Informal Session: Museums and Repatriation
Organizer: Tarisi Vunidilo, University of Hawai’i at Hilo (email@example.com)
Over centuries, cultural objects and human remains from various cultures in the colonized world including Oceania have been collected by amateur and professional collectors (explorers, traders, anthropologists, colonial officials, casual travelers, etc.) and many are stored in international museums. Pacific islands artifacts and imageries have had a strong appeal to the popular imagination of the West over the years. However, in recent years the question of ownership and intellectual property rights has emerged as many indigenous groups around the world call for the repatriation of their cultural objects, funerary materials and human remains taken away with or without their ancestors’ consent, as a way of reasserting their cultural rights and in rediscovery of their roots and identity.

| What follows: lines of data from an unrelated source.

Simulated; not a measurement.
{"material": "amorphous SiO₂/largely crystalline HfO₂ with an oxide layer of 75% Ta and 25% Ga", "family": "dipole layers between amorphous silica and largely crystalline hafnia", "design": {"dopant": "Ga", "codopant": "Ta", "share": 75}, "added_cations_1e14_per_cm2": {"Ga": 1.81, "Ta": 5.44}, "method": "Learned potentials made this structure. NEP89 quenched the two films, and PET-MAD relaxed them, and then, with every mass set to 25 u, melted the middle of the stack at 5000 K, held it at 3200 K for 4.5 ps, cooled it to 1400 K in 9 ps and then to 100 K, and relaxed it. r²SCAN at 500 eV (PAW, Γ point, dipole correction) then relaxed it for up to 12 steps, towards 0.12 eV/Å. Atoms tagged 0 stayed where the potentials put them, and those tagged 2 moved as one body. The undoped stacks' and crystalline oxides' values were calculated beforehand in the DFT code, with the same PAW files. A threshold shift is the vacuum step of a blank, which is the same stack with a layer of HfO₂, less this stack's.", "check_against_measurements": "This method missed its check: for six elements, differences between mean shifts were 0.32 V off, where 0.25 was allowed and predicting no change gives 0.44. That supports a large change's direction, and not its size. The other quantities are unchecked. No measured shift was compared for Ga.", "limits": "There is no silicon channel, gate metal or fixed charge, and the layer was put at the interface by hand. The potentials have no explicit long-range electrostatics. PET-MAD's energies favour large dipoles more than r²SCAN's do, so it probably exaggerates differences between layers. The slab's free faces can set its gap. The melt's height is fixed by an assumed volume for each oxide, which the added thickness mostly repeats.", "note": "This is one small glass. Its step scatters from glass to glass by 0.6 to 1.2 V, depending on the layer, so only the mean of many is a prediction. A state's shares are as the DFT code divides it among the atoms, and another division would give other shares.", "zero_of_the_shifts": "The blank only adds HfO₂ to HfO₂, which should shift nothing, yet its vacuum step lies 0.26 ± 0.05 V from that of the stack with no layer, for an unknown cause. So the zero of these shifts is unsure by about that much, and those from the blank were mostly more negative than the measured ones. This layer's mean shift is negative from the blank and positive from the stack with no layer, so the calculation doesn't show which way it moves a threshold.", "threshold_shift_of_all_cells_V": {"mean": -0.124, "standard_error": 0.075, "cells": 127, "mean_from_the_stack_with_no_layer": 0.145}, "r2SCAN": {"vacuum_step_hafnia_less_silica_eV": -1.639, "slab_gap_eV": 4.172, "highest_filled_state_shares": {"Si": 0.01, "O": 0.95, "Hf": 0.02, "Ta": 0.02, "Ga": 0.0}, "lowest_empty_state_shares": {"Si": 0.02, "O": 0.39, "Hf": 0.21, "Ta": 0.37, "Ga": 0.01}, "threshold_shift_V": 0.391, "largest_force_left_eV_per_angstrom": 0.115, "dopants": {"Ga": {"effective_coordination_number": 4.62, "oxygen_bond_angstrom": 1.935, "share_of_its_oxygens_on_Si": 0.0, "share_of_its_oxygens_on_Hf": 1.0}, "Ta": {"effective_coordination_number": 5.04, "oxygen_bond_angstrom": 1.945, "share_of_its_oxygens_on_Si": 0.24, "share_of_its_oxygens_on_Hf": 0.56}}, "Si_O_Si_bridges": 45, "oxygens_on_one_Si": 6, "O_O_bonds": 0}, "structure_from_the_learned_potentials": {"cell_angstrom": [10.5, 10.5, 29.0], "elements": "Si O O O O O O Si O Si O O Si O Si Si O O O O O O O Si O Si Si Si O Si O O Si O Si O O O Si Si O O O O O O Si Si O O O O O O Si Si O O O O O Si Si O O O O Si O Si O Si Hf O O Hf O O Hf Hf Hf O O Hf O O Hf O O O O O O Hf Hf O O Hf O O O O O O O O Hf O O Hf O O Hf Hf O O Hf O O O O O O Hf O Hf O O O Hf O O O Hf Hf Hf Hf O O O O O Hf Hf Ta O Ta Ta O O O Ga Ta O O Ga O O Ta O O Ta O O O O O O O O", "tags": "11101010101011101001100101010110001111101001011000011100110100110100000121111222111222112121221211121112111222122122121122212111121221212121222211111111111111111111111111", "positions_angstrom": [[7.33, 3.991, 11.654], [2.949, 10.196, 10.978], [7.865, 4.506, 16.314], [4.388, 4.452, 5.93], [2.223, 7.603, 11.265], [7.135, 4.186, 5.862], [2.308, 2.27, 11.642], [8.097, 5.47, 6.238], [6.485, 10.35, 12.096], [2.338, 1.19, 5.674], [7.105, 2.409, 11.857], [5.652, 2.505, 7.307], [5.518, 7.313, 9.464], [6.955, 6.571, 9.702], [10.164, 8.532, 13.967], [0.326, 8.301, 8.299], [8.202, 8.838, 11.16], [5.387, 7.601, 7.907], [7.51, 8.94, 6.84], [6.424, 1.192, 9.669], [3.956, 6.214, 12.553], [2.685, 3.723, 7.642], [7.8, 0.941, 7.431], [1.502, 3.476, 10.923], [9.202, 10.196, 5.285], [6.215, 1.222, 11.285], [0.176, 9.542, 5.616], [3.144, 6.272, 11.151], [9.549, 5.746, 5.537], [3.319, 1.265, 10.895], [10.032, 7.667, 12.578], [5.148, 8.707, 5.645], [6.307, 1.23, 8.079], [0.181, 9.492, 7.231], [1.882, 9.051, 10.612], [6.029, 4.934, 11.824], [9.863, 7.893, 9.565], [4.22, 6.477, 9.948], [7.352, 5.188, 8.964], [5.132, 10.328, 5.902], [8.37, 4.417, 12.783], [1.743, 5.409, 5.702], [5.978, 4.854, 8.143], [2.278, 4.912, 10.887], [0.517, 6.892, 7.509], [3.427, 1.713, 9.33], [5.556, 6.13, 12.815], [0.481, 6.482, 5.935], [0.49, 7.967, 5.149], [2.345, 2.781, 5.216], [3.814, 0.568, 5.356], [5.667, 8.69, 10.301], [1.729, 8.784, 9.021], [0.207, 3.599, 11.867], [2.765, 4.144, 6.072], [6.256, 7.944, 6.577], [7.819, 4.148, 10.098], [6.287, 7.574, 12.551], [8.501, 5.274, 7.813], [4.696, 1.575, 11.62], [6.557, 0.323, 5.239], [7.849, 10.387, 6.17], [6.66, 8.824, 11.587], [0.425, 9.564, 11.164], [1.267, 0.123, 5.044], [1.13, 2.887, 9.437], [5.297, 0.058, 7.527], [2.272, 2.344, 8.387], [1.971, 1.234, 7.257], [5.749, 4.013, 6.753], [7.004, 6.656, 5.958], [9.737, 8.444, 11.126], [9.976, 2.307, 23.52], [7.129, 4.045, 20.272], [7.226, 0.555, 17.004], [0.338, 5.921, 19.838], [7.065, 0.608, 20.11], [3.578, 4.056, 23.947], [2.136, 7.554, 22.425], [4.727, 5.804, 23.513], [3.0, 4.171, 18.746], [4.558, 0.644, 19.936], [4.477, 7.57, 20.011], [9.974, 5.806, 23.529], [5.976, 5.805, 21.928], [6.018, 0.554, 23.895], [0.317, 2.31, 19.883], [1.606, 2.52, 18.208], [8.827, 7.557, 23.956], [1.846, 0.52, 20.006], [8.83, 0.563, 23.955], [9.82, 0.609, 20.212], [8.828, 4.055, 23.951], [4.725, 9.302, 23.519], [0.263, 9.326, 19.873], [0.726, 9.3, 21.944], [4.506, 4.097, 20.172], [8.313, 4.12, 18.406], [1.808, 4.044, 20.334], [0.769, 4.058, 23.893], [7.047, 7.481, 20.314], [9.8, 4.136, 19.874], [1.647, 5.779, 18.309], [3.254, 9.303, 22.131], [9.759, 7.582, 20.252], [9.135, 9.366, 18.534], [2.955, 7.49, 18.492], [8.505, 2.307, 22.131], [0.77, 0.556, 23.894], [7.391, 7.556, 22.422], [1.78, 0.411, 16.726], [3.578, 7.554, 23.946], [9.977, 9.306, 23.531], [5.619, 5.842, 19.842], [8.504, 9.308, 22.144], [3.25, 5.805, 22.13], [0.289, 2.186, 16.605], [0.733, 2.305, 21.938], [6.75, 2.725, 18.165], [4.17, 2.502, 18.263], [0.724, 5.809, 21.942], [3.257, 2.303, 22.137], [6.019, 4.061, 23.894], [5.672, 2.4, 19.883], [3.579, 0.552, 23.95], [5.519, 9.303, 19.877], [10.128, 4.162, 17.011], [10.049, 5.174, 14.506], [4.118, 5.786, 18.309], [7.392, 0.557, 22.427], [1.845, 7.553, 20.264], [8.503, 5.808, 22.141], [6.018, 7.551, 23.89], [5.694, 9.375, 16.599], [7.389, 4.058, 22.422], [3.121, 0.746, 18.37], [4.725, 2.304, 23.526], [6.674, 1.939, 14.956], [5.979, 2.311, 21.943], [6.733, 5.626, 18.206], [0.768, 7.557, 23.903], [5.979, 9.3, 21.937], [2.14, 4.054, 22.421], [2.142, 0.553, 22.423], [9.384, 5.814, 16.113], [5.204, 3.999, 16.268], [8.109, 0.486, 15.001], [9.891, 3.477, 13.542], [2.719, 8.062, 16.305], [0.715, 2.849, 14.825], [8.943, 1.894, 13.865], [8.28, 7.755, 18.926], [6.184, 5.781, 16.18], [1.069, 9.331, 14.26], [10.268, 7.72, 15.49], [8.308, 0.526, 18.658], [5.849, 5.7, 14.322], [3.981, 9.346, 18.274], [5.79, 2.219, 16.536], [1.126, 8.701, 18.121], [9.334, 2.125, 18.285], [1.284, 9.115, 16.177], [6.664, 9.686, 14.961], [5.269, 7.398, 16.441], [8.973, 9.609, 13.947], [4.594, 0.695, 16.572], [9.254, 6.232, 18.191], [7.812, 6.858, 15.865], [6.639, 8.844, 18.282], [9.678, 0.558, 16.107]]}, "structure_after_r2SCAN": {"cell_angstrom": [10.5, 10.5, 29.0], "elements": "Si O O O O O O Si O Si O O Si O Si Si O O O O O O O Si O Si Si Si O Si O O Si O Si O O O Si Si O O O O O O Si Si O O O O O O Si Si O O O O O Si Si O O O O Si O Si O Si Hf O O Hf O O Hf Hf Hf O O Hf O O Hf O O O O O O Hf Hf O O Hf O O O O O O O O Hf O O Hf O O Hf Hf O O Hf O O O O O O Hf O Hf O O O Hf O O O Hf Hf Hf Hf O O O O O Hf Hf Ta O Ta Ta O O O Ga Ta O O Ga O O Ta O O Ta O O O O O O O O", "tags": "11101010101011101001100101010110001111101001011000011100110100110100000121111222111222112121221211121112111222122122121122212111121221212121222211111111111111111111111111", "positions_angstrom": [[7.282, 4.053, 11.659], [2.916, 10.223, 10.987], [7.939, 4.636, 16.329], [4.388, 4.452, 5.93], [2.176, 7.629, 11.258], [7.135, 4.186, 5.862], [2.27, 2.311, 11.634], [8.097, 5.47, 6.238], [6.506, 10.404, 12.082], [2.338, 1.19, 5.674], [7.025, 2.482, 11.862], [5.652, 2.505, 7.307], [5.522, 7.353, 9.466], [6.956, 6.602, 9.688], [10.191, 8.621, 13.982], [0.326, 8.301, 8.299], [8.198, 8.838, 11.185], [5.387, 7.601, 7.907], [7.51, 8.94, 6.84], [6.406, 1.223, 9.672], [3.9, 6.257, 12.562], [2.685, 3.723, 7.642], [7.8, 0.941, 7.431], [1.487, 3.517, 10.886], [9.202, 10.196, 5.285], [6.183, 1.268, 11.282], [0.176, 9.542, 5.616], [3.119, 6.313, 11.143], [9.549, 5.746, 5.537], [3.285, 1.29, 10.907], [10.061, 7.745, 12.6], [5.148, 8.707, 5.645], [6.307, 1.23, 8.079], [0.181, 9.492, 7.231], [1.857, 9.08, 10.601], [5.99, 5.008, 11.814], [9.869, 7.906, 9.577], [4.218, 6.54, 9.969], [7.346, 5.211, 8.961], [5.132, 10.328, 5.902], [8.318, 4.477, 12.797], [1.743, 5.409, 5.702], [5.978, 4.854, 8.143], [2.282, 4.942, 10.848], [0.517, 6.892, 7.509], [3.42, 1.73, 9.343], [5.503, 6.198, 12.808], [0.481, 6.482, 5.935], [0.49, 7.967, 5.149], [2.345, 2.781, 5.216], [3.814, 0.568, 5.356], [5.683, 8.746, 10.275], [1.728, 8.798, 9.013], [0.174, 3.692, 11.8], [2.765, 4.144, 6.072], [6.256, 7.944, 6.577], [7.809, 4.196, 10.118], [6.219, 7.645, 12.542], [8.501, 5.274, 7.813], [4.659, 1.57, 11.642], [6.557, 0.323, 5.239], [7.849, 10.387, 6.17], [6.648, 8.874, 11.58], [0.401, 9.618, 11.133], [1.267, 0.123, 5.044], [1.115, 2.895, 9.416], [5.297, 0.058, 7.527], [2.272, 2.344, 8.387], [1.971, 1.234, 7.257], [5.749, 4.013, 6.753], [7.004, 6.656, 5.958], [9.735, 8.476, 11.132], [10.011, 2.529, 23.496], [7.166, 4.266, 20.248], [7.238, 0.73, 16.976], [0.369, 6.14, 19.806], [7.103, 0.808, 20.088], [3.613, 4.278, 23.923], [2.17, 7.776, 22.401], [4.761, 6.026, 23.489], [3.047, 4.387, 18.726], [4.591, 0.864, 19.921], [4.516, 7.793, 20.002], [10.009, 6.028, 23.504], [6.011, 6.027, 21.904], [6.053, 0.776, 23.87], [0.362, 2.515, 19.859], [1.663, 2.72, 18.182], [8.861, 7.779, 23.931], [1.878, 0.72, 19.963], [8.864, 0.785, 23.931], [9.862, 0.822, 20.214], [8.862, 4.277, 23.926], [4.759, 9.524, 23.494], [0.304, 9.54, 19.848], [0.76, 9.522, 21.919], [4.546, 4.32, 20.152], [8.349, 4.321, 18.395], [1.855, 4.25, 20.308], [0.804, 4.28, 23.869], [7.09, 7.705, 20.286], [9.85, 4.346, 19.844], [1.694, 5.998, 18.299], [3.288, 9.525, 22.107], [9.793, 7.796, 20.224], [9.174, 9.588, 18.513], [3.006, 7.707, 18.488], [8.54, 2.53, 22.107], [0.804, 0.778, 23.869], [7.426, 7.778, 22.397], [1.79, 0.601, 16.72], [3.612, 7.776, 23.922], [10.011, 9.528, 23.506], [5.662, 6.064, 19.814], [8.539, 9.53, 22.12], [3.285, 6.027, 22.106], [0.332, 2.335, 16.584], [0.767, 2.527, 21.914], [6.809, 2.896, 18.164], [4.223, 2.718, 18.257], [0.759, 6.031, 21.917], [3.291, 2.525, 22.112], [6.053, 4.283, 23.869], [5.703, 2.621, 19.863], [3.613, 0.774, 23.925], [5.568, 9.522, 19.852], [10.226, 4.343, 16.985], [10.065, 5.269, 14.434], [4.16, 6.012, 18.306], [7.427, 0.78, 22.403], [1.879, 7.793, 20.242], [8.538, 6.03, 22.116], [6.052, 7.773, 23.865], [5.674, 9.548, 16.572], [7.424, 4.28, 22.397], [3.178, 0.976, 18.348], [4.759, 2.527, 23.502], [6.728, 2.128, 14.933], [6.013, 2.533, 21.919], [6.778, 5.827, 18.179], [0.803, 7.779, 23.879], [6.014, 9.523, 21.912], [2.175, 4.276, 22.396], [2.176, 0.776, 22.398], [9.485, 5.936, 16.061], [5.269, 4.177, 16.298], [8.117, 0.626, 14.973], [9.878, 3.561, 13.482], [2.848, 8.332, 16.286], [0.689, 2.952, 14.782], [8.96, 1.94, 13.753], [8.324, 7.965, 18.889], [6.268, 5.948, 16.137], [1.072, 9.471, 14.249], [10.368, 7.801, 15.485], [8.332, 0.736, 18.629], [5.812, 5.785, 14.313], [4.037, 9.566, 18.265], [5.847, 2.396, 16.519], [1.132, 8.849, 18.072], [9.38, 2.316, 18.265], [1.352, 9.299, 16.159], [6.625, 9.877, 14.933], [5.353, 7.56, 16.406], [8.968, 9.658, 14.014], [4.605, 0.914, 16.541], [9.29, 6.427, 18.156], [7.889, 6.951, 15.741], [6.672, 9.035, 18.243], [9.679, 0.76, 16.075]]}, "run_times": ["melt and quench of 2 cells with the learned potential PET-MAD, 64 runs (170 atoms): 2,412 to 5,219 s each on 4 vCPUs (AMD EPYC, Intel Xeon).", "r²SCAN relaxation, 128 runs (170 atoms): 120 to 754 s each on 16 vCPUs (AMD EPYC, Intel Xeon).", "HSE06 single point, 4 runs (170 atoms): 473 to 785 s each on 16 vCPUs (AMD EPYC, Intel Xeon)."]}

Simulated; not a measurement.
{"formula": "La2CoCu3", "space_group": "Pmm2", "property": "Bader charges", "method": {"name": "r²SCAN, with Bader's analysis of the density", "program": "our DFT code", "known_error": "In our tests on over 100 crystals, our DFT code's and VASP's mean charges of an element differed by 0.01 e in the median, and by about 0.3 e at most, in perchlorates, where our DFT code's match a calculation with all the electrons."}, "notes": ["Sites are numbered by element in the order of the structure's list, and are given only where an element's atoms differ by 0.05 e or more.", "A Bader charge is not an oxidation state: in a salt it's usually smaller, and in an alloy it also counts how the atoms share the space.", "Our own script averages the atoms' charges, and gives any maximum of the density on a bond between two like atoms of a non-metal or metalloid to those atoms.", "Electrons between the atoms, as in an electride, count as an atom's unless the density has a maximum there.", "The remaining notes are on the crystal's structure and ground state.", "r²SCAN puts the magnetic metals Cr, Fe and Co too low in energy beside many of their compounds, so one that has been made can seem unstable, most of all where that element is among its competing phases.", "r²SCAN can give a metal moments that are too large, or that the real one lacks, and can choose the wrong order."], "values": {"mean_charges_e": {"La": 1.39, "Co": -0.7, "Cu": -0.69}, "charges_of_unlike_sites_e": {"Cu1": -0.68, "Cu2": -0.74, "Cu3": -0.67}, "mean_basin_volumes_Å3": {"La": 22.7, "Co": 19.3, "Cu": 19.4}}, "structure": {"cell": {"a": 3.908, "b": 4.368, "c": 7.199}, "sites": [["La", "1a", 0, 0, 0], ["La", "1b", 0, 0.5, 0.4825], ["Co", "1c", 0.5, 0, 0.3167], ["Cu", "1c", 0.5, 0, 0.6545], ["Cu", "1d", 0.5, 0.5, 0.1589], ["Cu", "1d", 0.5, 0.5, 0.8186]], "relaxed_in": "r²SCAN", "starting_structure": "a calculated one from the Alexandria database"}, "ground_state": {"method": "r²SCAN", "program": "our DFT code", "energy_above_hull_meV_per_atom": 76, "magnetic_order": "antiferromagnetic"}, "run_times": {"this_property": ["Our DFT code, r²SCAN single point with Bader charges (12 atoms, 360 k-points, spin-polarised): 58 s on 16 vCPUs (AMD EPYC)."]}}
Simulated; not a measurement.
{"formula": "Zn3InAlO6", "space_group": "R3m", "property": "Seebeck coefficient against doping and temperature", "of": {"carriers": "holes"}, "method": {"name": "Boltzmann equation at a constant relaxation time, on r²SCAN's bands with spin–orbit coupling", "program": "The DFT code and BoltzTraP2 26.3.1", "known_error": "In our only tests with gaps over 1 eV in r²SCAN, on three oxides and TiCoSb, whose gaps reach 2.2 eV, it fell short of all 14 measured coefficients, typically by a third."}, "notes": ["BoltzTraP2 interpolated the bands from 76 k-points that symmetry leaves distinct, and misses further points near the edges by about 1 meV.", "Each mass is that of one parabolic band with as many holes and the same conductivity or Seebeck coefficient.", "While one sign of carrier conducts, the coefficient depends on how the relaxation time changes with energy, and not on its length. The second set of values has scattering in proportion to the density of states, which in doped crystals missed measurements by more, nearly always falling short, and sometimes had the wrong sign.", "Doping only moves the Fermi level in the static crystal's bands, which is crude at 10²¹ per cm³. Phonon drag and polarons are left out, and whether the crystal can be so doped or so heated isn't calculated.", "The remaining notes are on the crystal's structure and ground state.", "The gap of an oxide of Zn, Cd, In or tetravalent Sn in r²SCAN is often half the real one."], "caution": "Some of these results are doubtful; see the notes after them.", "structure": {"cell": {"a": 3.249, "c": 41.285}, "sites": [["Zn", "3a", 0, 0, 0], ["Zn", "3a", 0, 0, 0.1222], ["Zn", "3a", 0, 0, 0.5184], ["In", "3a", 0, 0, 0.2592], ["Al", "3a", 0, 0, 0.3944], ["O", "3a", 0, 0, 0.0612], ["O", "3a", 0, 0, 0.1699], ["O", "3a", 0, 0, 0.349], ["O", "3a", 0, 0, 0.44], ["O", "3a", 0, 0, 0.5659], ["O", "3a", 0, 0, 0.9527]], "relaxed_in": "r²SCAN", "starting_structure": "a calculated one, made by putting other elements into a structure from the Materials Project or the Crystallography Open Database and relaxing it with the learned potential PET-OMat"}, "values": {"net_doping_per_cm3": [1e+18, 1e+19, 1e+20, 1e+21], "seebeck_coefficient_microvolt_per_K": {"300 K": [628, 430, 238, 61], "600 K": [698, 500, 302, 113], "900 K": [747, 549, 352, 166]}, "seebeck_coefficient_with_scattering_by_density_of_states_microvolt_per_K": {"300 K": [587, 391, 206, 50], "600 K": [668, 470, 274, 80], "900 K": [704, 505, 307, 109]}, "seebeck_coefficient_by_axis_microvolt_per_K": {"a": {"300 K": [628, 430, 238, 61], "600 K": [698, 500, 302, 112], "900 K": [745, 546, 349, 162]}, "c": {"300 K": [624, 428, 252, 105], "600 K": [950, 756, 567, 426], "900 K": [1066, 870, 671, 454]}}, "conductivity_over_relaxation_time_1e18_per_ohm_m_s": {"300 K": [0.011, 0.11, 1.1, 11], "600 K": [0.01, 0.1, 1.0, 9.5], "900 K": [0.0092, 0.092, 0.91, 8.2]}, "conductivity_over_relaxation_time_by_axis_1e18_per_ohm_m_s": {"a": {"300 K": [0.017, 0.17, 1.6, 16], "600 K": [0.016, 0.16, 1.6, 14], "900 K": [0.014, 0.14, 1.4, 12]}, "c": {"300 K": [3e-05, 0.00029, 0.0028, 0.038], "600 K": [5.5e-05, 0.00056, 0.0058, 0.1], "900 K": [0.00022, 0.0022, 0.023, 0.34]}}, "fermi_level_below_the_valence_band_top_eV": {"300 K": [-0.13, -0.07, 0.0, 0.12], "600 K": [-0.3, -0.18, -0.06, 0.11], "900 K": [-0.5, -0.32, -0.14, 0.07]}, "conductivity_mass_in_electron_masses": {"300 K": [2.5, 2.5, 2.6, 2.7], "600 K": [2.7, 2.7, 2.7, 3.0], "900 K": [3.1, 3.1, 3.1, 3.5]}, "seebeck_mass_in_electron_masses": {"300 K": [2.8, 2.8, 2.8, 2.1], "600 K": [2.4, 2.4, 2.4, 2.1], "900 K": [2.4, 2.4, 2.4, 2.4]}, "highest_power_factor_over_relaxation_time_1e10_W_per_m_K2_s": {"300 K": 7.4, "600 K": 14, "900 K": 22}, "doping_at_that_power_factor_per_cm3": {"300 K": 3e+20, "600 K": 5e+20, "900 K": 1e+21}, "seebeck_coefficient_at_that_power_factor_microvolt_per_K": {"300 K": 158, "600 K": 170, "900 K": 166}, "gap_of_these_bands_eV": 1.85}, "ground_state": {"method": "r²SCAN", "program": "dft", "energy_above_hull_meV_per_atom": 33, "magnetic_order": "none"}, "notes_on_the_results": {"notes": ["The bands have a gap of 1.85 eV, against a gap of 1.87 eV without spin–orbit coupling.", "Within 0.3 eV of their top, the valence bands have maxima at the zone-boundary point k = (0, 0, 1.5) (one valley), at the zone-boundary point k = (0, 0, 1.5) (one valley, 0.03 eV lower) and at Γ (one valley, 0.27 eV lower). Here k is in the reciprocal axes of the conventional cell. Valleys with a barrier of under 15 meV between them count as one.", "The values without an axis are for grains of all orientations side by side. It can conduct under 5% as well along c as it does at best, so the coefficient there is of little use.", "The highest power factor is sought among the dopings of 10¹⁷ to 10²¹ per cm³ that give the coefficient the carriers' own sign, and leave the Fermi level within 0.5 eV of the gap. At 900 K it is still rising at one of those limits."]}, "run_times": {"this_property": ["r²SCAN+SOC single point with band energies, 3 runs (11 atoms, 100 k-points): from 9 s (bands at 18 k-points) to 13 s (bands at 38 k-points) on 16 vCPUs (AMD EPYC), summing to 33 s.", "BoltzTraP2, band interpolation and Boltzmann transport (11 atoms, 22 bands, 76 irreducible k-points): 8 s on 4 vCPUs (Intel Xeon).", "BoltzTraP2, band interpolation and search for valleys (11 atoms, 22 bands, 76 irreducible k-points): 8 s on 4 vCPUs (Intel Xeon).", "Together these used 9.9 vCPU-minutes."]}}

Repatriation refers to the return of artifacts and human remains to their culture or country of origin regardless of the circumstances under which they were first removed. As once-colonized countries and peoples gain greater autonomy and strength, they are increasingly demanding the return of cultural property. Museums are concerned with acquiring artifacts and human remains for their collections, ethnographic & scientific research and ensuring their future preservation. Repatriation may appear to conflict with the founding principles of museums, however many anthropologists recognize the rights of indigenous people over their cultural heritage.
This session aims to critically examine the issue of ownership and cultural property rights relating to the appropriation of Pacific cultural artifacts and human remains now housed in international metropolitan museums. Invited speakers are requested to explore the historical, sociological and legal aspects of cultural ownership and how they apply to Pacific cultural objects and human remains within their jurisdictions. They are encouraged to explore the socio-legal and cultural implications of repatriation to their museums, collections and communities.